You say this gets called around 40K times. WHy? Is it in a cursor? If so do you really need a cursor. Couldn't you put the values you want for #name in a temp table and index it and then join to it?
select t.name, count(t.name)
from table t
join #name n on t.name = n.name
where NOT EXISTS (SELECT Code FROM ExcludedCodes WHERE Code = t.code)
group by t.name
That might get you all your results in one query and is almost certainly faster than 40K separate queries. Of course if you need the count of all the names, it's even simpleer
select t.name, count(t.name)
from table t
NOT EXISTS (SELECT Code FROM ExcludedCodes WHERE Code = t
group by t.name
NOT EXISTS typically performs better than NOT IN, but you should test it on your system.

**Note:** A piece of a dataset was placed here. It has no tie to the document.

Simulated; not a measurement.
{"formula": "Ni3GeSe2S2", "space_group": "C2", "property": "effective masses", "method": {"name": "r²SCAN without spin–orbit coupling or phonons, as the bare bands' conductivity masses, averaged over each edge's carriers at 300 K", "program": "The DFT code and BoltzTraP2 26.3.1", "known_error": "Our tests don't cover masses that fail their checks, or that are from a gap under 0.1 eV."}, "notes": ["Carrier masses, by BoltzTraP2 on the DFT code's bands in r²SCAN without spin–orbit coupling, whose gap is 0.08 eV. They are averaged over the carriers in all of a band edge's valleys at 300 K, with one relaxation time. The figures in these notes are only a guide, and aren't given as values.", "The remaining notes are on the crystal's structure and ground state.", "r²SCAN's large moments can open a gap in a chalcogenide or pnictide of Fe, Co or Ni that is really a metal, as FeSe is, though a real gap may also be over twice as wide.", "r²SCAN can choose the wrong magnetic order, or give one to a crystal that really has none."], "caution": "Some of these results are doubtful; see the notes after them.", "structure": {"cell": {"a": 11.891, "b": 5.171, "c": 5.372, "beta": 115.61}, "sites": [["Ni", "2a", 0, 0, 0], ["Ni", "4c", 0.2483, 0.4447, 0.2158], ["Ge", "2b", 0, 0.4591, 0.5], ["Se", "4c", 0.1311, 0.7249, 0.3631], ["S", "4c", 0.1257, 0.2086, 0.8657]], "relaxed_in": "r²SCAN", "starting_structure": "a calculated one from the Open Quantum Materials Database"}, "values": {"electron_mass_mₑ": null, "hole_mass_mₑ": null}, "ground_state": {"method": "r²SCAN", "program": "dft", "energy_above_hull_meV_per_atom": 84, "magnetic_order": "antiferromagnetic"}, "notes_on_the_results": {"notes": ["Electrons: 1.10 mₑ at 8° from a, 2.45 along b and 10.3 at 8° from the normal to the ab plane, with a harmonic mean of 2.12. Their density-of-states mass, with all bands and valleys, is 4.45 mₑ. At the edge's own wavevector, the next band of its spin lies 0.32 eV higher. Among the states within 0.1 eV of the edge, that vertical distance falls to about 0.14 eV.", "Holes: 1.03 mₑ at 5° from the normal to the bc plane, 2.70 at 5° from c and 2.91 along b, with a harmonic mean of 1.78. Their density-of-states mass, with all bands and valleys, is 4.96 mₑ. At the edge's own wavevector, the next band of its spin lies 0.25 eV lower. Among the states within 0.1 eV of the edge, that vertical distance falls to about 0.04 eV.", "The magnetic cell is twice as large as the crystal's primitive cell. That folds the bands, so the next band can be the same one, brought from another wavevector.", "With a gap under 0.1 eV the masses are unsure, since a slight error in the levels could close it, or change a light mass greatly."]}, "run_times": {"this_property": ["r²SCAN single point with band energies (16 atoms, 144 k-points, bands at 57 k-points, spin-polarised): 46 s on 16 vCPUs (AMD EPYC).", "r²SCAN single point with band energies, 6 runs (16 atoms, 144 k-points, spin-polarised): from 22 s (bands at 2 k-points) to 2.2 min (bands at 320 k-points) on 16 vCPUs (AMD EPYC), summing to 8.9 min.", "BoltzTraP2, band interpolation and Boltzmann transport (16 atoms, 16 bands, 629 irreducible k-points): 40 s on 4 vCPUs (AMD EPYC).", "Together these used 2.6 vCPU-hours."]}}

SELECT #count = COUNT(Name)
FROM Table1 t
WHERE t.Name = #name AND NOT EXISTS (SELECT 1 FROM ExcludedCodes e WHERE e.Code = t.Code)
Without knowing more about your query it's tough to supply concrete optimization suggestions (i.e. code suitable for copy/paste). Does it really need to run 40,000 times? Sounds like your stored procedure needs reworking, if that's feasible. You could exec the above once at the start of the proc and insert the results in a temp table, which can keep the indexes from Table1, and then join on that instead of running this query.
This particular bit might not even be the bottleneck that makes your query run 27 minutes. For example, are you using a cursor over those 90 million rows, or scalar valued UDFs in your WHERE clauses?
Have you thought about doing the query once and populating the data in a table variable or temp table? Something like
insert into #temp (name, Namecount)
values Name, Count(name)
from table1
where name not in(select code from excludedcodes)
group by name
And don't forget that you could possibly use a filtered index as long as the excluded codes table is somewhat static.
Start evaluating the execution plan. Which is the heaviest part to compute?
Regarding the relation between the two tables, use a JOIN on indexed columns: indexes will optimize query execution.